▶ [Text for analysis]
============
Two other theorems of this kind are added by Simson in his edition of Euclid's _Elements_.

S 80. These are the principal properties of lines and planes in space, but before we go on to their applications it will be well to define the word _distance_. In geometry distance means always "shortest distance"; viz. the distance of a point from a straight line, or from a plane, is the length of the perpendicular from the point to the line or plane. The distance between two non-intersecting lines is the length of their common perpendicular, there being but one. The distance between two parallel lines or between two parallel planes is the length of the common perpendicular between the lines or the planes.

S 81. _Parallelepipeds_.--The rest of the book is devoted to the study of the parallelepiped. In Prop. 24 the possibility of such a solid is proved, viz.:--

Prop. 24. _If a solid be contained by six planes two and two of which are parallel, the opposite planes are similar and equal parallelograms._

Euclid calls this solid henceforth a parallelepiped, though he never defines the word. Either face of it may be taken as _base_, and its distance from the opposite face as _altitude_.
============
▶ [What you should do]
Check each statement against the geometry text above. For each one, reply yes if it agrees with the text or no if it does not, and quote the exact words that decide it.
1. The distance of a point from a plane is the length of the perpendicular from the point to the plane.
2. Two non-intersecting lines have more than one common perpendicular.
3. Euclid gives a definition of the word "parallelepiped".
============
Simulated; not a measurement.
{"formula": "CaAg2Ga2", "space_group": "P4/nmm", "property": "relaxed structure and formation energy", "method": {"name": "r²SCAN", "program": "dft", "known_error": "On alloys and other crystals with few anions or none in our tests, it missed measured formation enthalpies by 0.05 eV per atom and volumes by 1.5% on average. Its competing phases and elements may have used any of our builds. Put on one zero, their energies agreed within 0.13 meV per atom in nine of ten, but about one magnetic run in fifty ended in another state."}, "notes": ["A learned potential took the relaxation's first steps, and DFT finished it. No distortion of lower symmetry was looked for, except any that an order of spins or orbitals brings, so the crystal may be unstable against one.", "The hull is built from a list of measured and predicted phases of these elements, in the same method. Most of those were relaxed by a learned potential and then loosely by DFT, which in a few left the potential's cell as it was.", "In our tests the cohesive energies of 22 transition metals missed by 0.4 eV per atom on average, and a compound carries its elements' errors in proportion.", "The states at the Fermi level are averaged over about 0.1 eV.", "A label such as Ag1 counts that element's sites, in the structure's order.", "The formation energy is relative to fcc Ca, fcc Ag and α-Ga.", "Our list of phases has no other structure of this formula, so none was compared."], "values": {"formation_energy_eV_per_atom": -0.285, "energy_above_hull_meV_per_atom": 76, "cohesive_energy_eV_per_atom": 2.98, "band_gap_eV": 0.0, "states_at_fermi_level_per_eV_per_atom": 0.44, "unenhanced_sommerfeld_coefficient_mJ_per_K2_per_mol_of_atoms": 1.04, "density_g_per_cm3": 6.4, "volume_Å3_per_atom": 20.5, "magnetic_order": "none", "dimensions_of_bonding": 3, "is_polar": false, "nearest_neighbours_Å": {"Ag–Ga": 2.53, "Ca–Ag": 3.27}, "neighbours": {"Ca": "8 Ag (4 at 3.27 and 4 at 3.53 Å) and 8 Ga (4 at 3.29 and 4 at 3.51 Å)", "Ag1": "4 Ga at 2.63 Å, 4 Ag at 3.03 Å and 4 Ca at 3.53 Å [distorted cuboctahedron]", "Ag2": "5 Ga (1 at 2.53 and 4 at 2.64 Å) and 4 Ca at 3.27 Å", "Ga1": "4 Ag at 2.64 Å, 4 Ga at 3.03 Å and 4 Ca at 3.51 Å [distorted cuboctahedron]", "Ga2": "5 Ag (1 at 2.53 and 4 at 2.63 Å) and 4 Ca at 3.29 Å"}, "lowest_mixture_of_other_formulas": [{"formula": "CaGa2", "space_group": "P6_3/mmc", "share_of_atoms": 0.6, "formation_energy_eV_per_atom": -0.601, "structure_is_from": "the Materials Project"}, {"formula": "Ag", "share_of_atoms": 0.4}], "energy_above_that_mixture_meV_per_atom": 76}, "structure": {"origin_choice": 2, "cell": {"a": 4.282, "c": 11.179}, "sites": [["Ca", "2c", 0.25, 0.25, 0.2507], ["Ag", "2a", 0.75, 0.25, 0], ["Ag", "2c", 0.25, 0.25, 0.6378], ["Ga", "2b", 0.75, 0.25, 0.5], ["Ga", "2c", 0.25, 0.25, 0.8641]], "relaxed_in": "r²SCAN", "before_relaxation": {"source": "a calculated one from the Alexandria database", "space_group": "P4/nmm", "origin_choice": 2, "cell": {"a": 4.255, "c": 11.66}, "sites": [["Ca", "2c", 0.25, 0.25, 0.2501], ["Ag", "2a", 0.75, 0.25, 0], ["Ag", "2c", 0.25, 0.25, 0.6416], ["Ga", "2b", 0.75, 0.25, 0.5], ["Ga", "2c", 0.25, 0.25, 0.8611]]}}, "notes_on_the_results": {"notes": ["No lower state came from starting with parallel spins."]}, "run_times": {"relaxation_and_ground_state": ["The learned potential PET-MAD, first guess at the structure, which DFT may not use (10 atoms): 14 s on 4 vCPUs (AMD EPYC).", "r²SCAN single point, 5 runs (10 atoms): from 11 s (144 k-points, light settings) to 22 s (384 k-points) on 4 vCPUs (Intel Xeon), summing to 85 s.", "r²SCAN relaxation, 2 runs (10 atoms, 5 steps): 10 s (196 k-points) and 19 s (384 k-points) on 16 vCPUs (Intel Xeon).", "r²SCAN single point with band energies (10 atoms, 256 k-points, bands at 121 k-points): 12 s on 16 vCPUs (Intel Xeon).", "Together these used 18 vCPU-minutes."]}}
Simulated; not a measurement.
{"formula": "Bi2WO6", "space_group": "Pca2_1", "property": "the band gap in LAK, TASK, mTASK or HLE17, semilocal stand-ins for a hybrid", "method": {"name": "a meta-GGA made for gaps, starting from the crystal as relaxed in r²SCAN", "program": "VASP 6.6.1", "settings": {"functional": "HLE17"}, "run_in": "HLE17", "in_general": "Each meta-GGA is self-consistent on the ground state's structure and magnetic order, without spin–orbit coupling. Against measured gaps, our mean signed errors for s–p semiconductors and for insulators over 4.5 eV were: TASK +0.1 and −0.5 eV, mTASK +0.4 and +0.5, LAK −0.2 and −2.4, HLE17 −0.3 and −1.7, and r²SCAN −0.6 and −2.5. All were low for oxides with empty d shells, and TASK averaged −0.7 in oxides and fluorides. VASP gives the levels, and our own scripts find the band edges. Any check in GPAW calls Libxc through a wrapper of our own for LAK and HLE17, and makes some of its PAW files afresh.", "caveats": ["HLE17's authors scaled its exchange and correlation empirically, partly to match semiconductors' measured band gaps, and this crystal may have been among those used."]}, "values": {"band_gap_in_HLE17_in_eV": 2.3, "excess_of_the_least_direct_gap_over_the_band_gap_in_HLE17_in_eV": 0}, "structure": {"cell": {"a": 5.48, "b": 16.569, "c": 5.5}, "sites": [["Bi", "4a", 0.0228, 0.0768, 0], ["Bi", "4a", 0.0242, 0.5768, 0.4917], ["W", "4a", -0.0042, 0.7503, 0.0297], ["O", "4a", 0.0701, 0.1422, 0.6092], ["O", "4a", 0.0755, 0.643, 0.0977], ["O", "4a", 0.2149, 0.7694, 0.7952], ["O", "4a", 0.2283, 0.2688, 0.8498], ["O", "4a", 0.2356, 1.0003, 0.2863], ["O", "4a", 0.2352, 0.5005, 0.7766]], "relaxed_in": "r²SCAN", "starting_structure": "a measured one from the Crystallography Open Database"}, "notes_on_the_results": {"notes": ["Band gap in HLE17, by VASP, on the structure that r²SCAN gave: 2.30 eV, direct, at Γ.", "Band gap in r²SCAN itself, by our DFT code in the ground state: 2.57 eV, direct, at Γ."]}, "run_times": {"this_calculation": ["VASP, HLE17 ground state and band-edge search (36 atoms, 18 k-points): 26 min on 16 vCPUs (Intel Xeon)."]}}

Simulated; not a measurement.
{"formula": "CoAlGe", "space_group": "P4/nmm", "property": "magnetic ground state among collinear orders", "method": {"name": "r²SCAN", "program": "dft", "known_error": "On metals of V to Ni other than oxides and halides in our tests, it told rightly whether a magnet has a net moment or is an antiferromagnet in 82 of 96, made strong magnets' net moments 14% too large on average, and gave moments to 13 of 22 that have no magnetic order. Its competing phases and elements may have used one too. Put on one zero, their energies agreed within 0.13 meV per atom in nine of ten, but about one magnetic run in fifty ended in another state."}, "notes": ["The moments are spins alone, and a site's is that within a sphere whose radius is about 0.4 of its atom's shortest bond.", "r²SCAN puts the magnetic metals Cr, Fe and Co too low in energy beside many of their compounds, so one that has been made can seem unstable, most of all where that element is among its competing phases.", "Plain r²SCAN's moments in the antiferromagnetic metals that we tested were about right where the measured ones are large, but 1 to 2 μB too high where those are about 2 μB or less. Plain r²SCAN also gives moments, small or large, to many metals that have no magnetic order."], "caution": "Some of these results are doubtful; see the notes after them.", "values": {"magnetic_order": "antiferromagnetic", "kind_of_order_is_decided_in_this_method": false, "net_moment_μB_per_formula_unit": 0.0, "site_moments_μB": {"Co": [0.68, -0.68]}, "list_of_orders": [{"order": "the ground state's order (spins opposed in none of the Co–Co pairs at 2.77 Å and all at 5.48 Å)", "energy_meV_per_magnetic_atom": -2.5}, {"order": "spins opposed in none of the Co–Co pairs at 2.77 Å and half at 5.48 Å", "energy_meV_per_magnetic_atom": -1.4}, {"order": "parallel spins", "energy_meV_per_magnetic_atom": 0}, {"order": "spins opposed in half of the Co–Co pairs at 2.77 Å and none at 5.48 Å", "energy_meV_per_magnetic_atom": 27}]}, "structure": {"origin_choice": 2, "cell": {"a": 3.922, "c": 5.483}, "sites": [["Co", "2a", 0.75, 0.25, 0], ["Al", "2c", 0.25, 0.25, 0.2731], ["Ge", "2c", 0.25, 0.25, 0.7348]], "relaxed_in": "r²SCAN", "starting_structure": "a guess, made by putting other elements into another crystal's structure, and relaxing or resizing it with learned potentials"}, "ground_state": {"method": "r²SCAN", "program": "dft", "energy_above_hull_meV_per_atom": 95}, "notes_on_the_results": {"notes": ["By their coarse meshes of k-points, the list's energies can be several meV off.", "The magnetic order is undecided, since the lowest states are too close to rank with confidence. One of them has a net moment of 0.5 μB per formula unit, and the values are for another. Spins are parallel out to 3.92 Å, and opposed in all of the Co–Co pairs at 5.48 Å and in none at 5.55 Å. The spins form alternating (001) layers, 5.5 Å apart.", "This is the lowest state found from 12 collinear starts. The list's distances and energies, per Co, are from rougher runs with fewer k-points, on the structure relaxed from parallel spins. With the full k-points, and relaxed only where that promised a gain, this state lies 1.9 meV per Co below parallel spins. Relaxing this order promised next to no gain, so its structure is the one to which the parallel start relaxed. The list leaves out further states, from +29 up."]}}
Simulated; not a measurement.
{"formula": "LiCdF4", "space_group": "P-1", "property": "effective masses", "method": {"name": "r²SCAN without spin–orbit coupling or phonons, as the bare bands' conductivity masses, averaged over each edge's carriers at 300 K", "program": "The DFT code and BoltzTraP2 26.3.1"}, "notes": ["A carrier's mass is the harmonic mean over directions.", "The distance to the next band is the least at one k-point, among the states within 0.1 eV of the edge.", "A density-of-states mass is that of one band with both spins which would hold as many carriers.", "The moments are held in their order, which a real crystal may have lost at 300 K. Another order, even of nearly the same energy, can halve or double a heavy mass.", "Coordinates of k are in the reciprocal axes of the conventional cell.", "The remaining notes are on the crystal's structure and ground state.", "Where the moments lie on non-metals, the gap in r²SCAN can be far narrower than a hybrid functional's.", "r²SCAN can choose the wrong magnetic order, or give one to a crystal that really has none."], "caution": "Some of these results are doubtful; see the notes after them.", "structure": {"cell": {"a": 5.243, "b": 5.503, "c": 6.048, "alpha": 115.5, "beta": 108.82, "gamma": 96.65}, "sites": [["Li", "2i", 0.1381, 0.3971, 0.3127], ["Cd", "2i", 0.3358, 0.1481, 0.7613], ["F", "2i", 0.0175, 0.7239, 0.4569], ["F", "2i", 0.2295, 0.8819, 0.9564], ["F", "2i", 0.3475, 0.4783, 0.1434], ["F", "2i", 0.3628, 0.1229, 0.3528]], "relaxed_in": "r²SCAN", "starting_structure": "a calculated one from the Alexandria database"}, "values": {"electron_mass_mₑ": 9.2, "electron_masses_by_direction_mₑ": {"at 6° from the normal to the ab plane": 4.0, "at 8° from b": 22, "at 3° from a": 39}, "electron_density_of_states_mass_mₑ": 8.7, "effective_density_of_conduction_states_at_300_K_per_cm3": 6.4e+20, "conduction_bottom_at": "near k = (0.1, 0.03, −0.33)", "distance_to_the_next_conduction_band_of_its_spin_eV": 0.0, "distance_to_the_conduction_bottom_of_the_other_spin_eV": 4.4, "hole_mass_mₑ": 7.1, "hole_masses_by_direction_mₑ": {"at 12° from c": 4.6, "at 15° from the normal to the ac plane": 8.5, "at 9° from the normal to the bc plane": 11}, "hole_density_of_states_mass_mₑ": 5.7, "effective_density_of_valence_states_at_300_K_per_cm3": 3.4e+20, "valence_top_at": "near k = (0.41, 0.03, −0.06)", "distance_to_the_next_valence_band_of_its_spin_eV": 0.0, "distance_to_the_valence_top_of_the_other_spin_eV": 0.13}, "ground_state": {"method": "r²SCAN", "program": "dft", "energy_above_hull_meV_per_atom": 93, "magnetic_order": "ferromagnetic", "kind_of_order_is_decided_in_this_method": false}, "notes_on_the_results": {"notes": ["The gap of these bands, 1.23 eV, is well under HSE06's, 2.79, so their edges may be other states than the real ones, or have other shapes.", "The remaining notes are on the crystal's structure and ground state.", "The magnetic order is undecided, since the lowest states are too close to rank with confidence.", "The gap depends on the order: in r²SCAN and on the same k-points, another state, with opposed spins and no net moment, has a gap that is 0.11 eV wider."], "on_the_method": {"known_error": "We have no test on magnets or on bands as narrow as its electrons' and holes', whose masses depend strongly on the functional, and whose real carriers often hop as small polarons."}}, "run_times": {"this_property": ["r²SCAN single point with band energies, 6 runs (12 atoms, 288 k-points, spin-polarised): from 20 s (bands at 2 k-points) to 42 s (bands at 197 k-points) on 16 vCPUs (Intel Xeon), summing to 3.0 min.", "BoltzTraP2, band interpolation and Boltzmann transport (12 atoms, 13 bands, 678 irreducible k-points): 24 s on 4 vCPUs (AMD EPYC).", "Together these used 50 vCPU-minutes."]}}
============
▶ [Output for this task]
1. Yes: "the distance of a point from a straight line, or from a plane, is the length of the perpendicular from the point to the line or plane"
2. No: "The distance between two non-intersecting lines is the length of their common perpendicular, there being but one."
3. No: "though he never defines the word"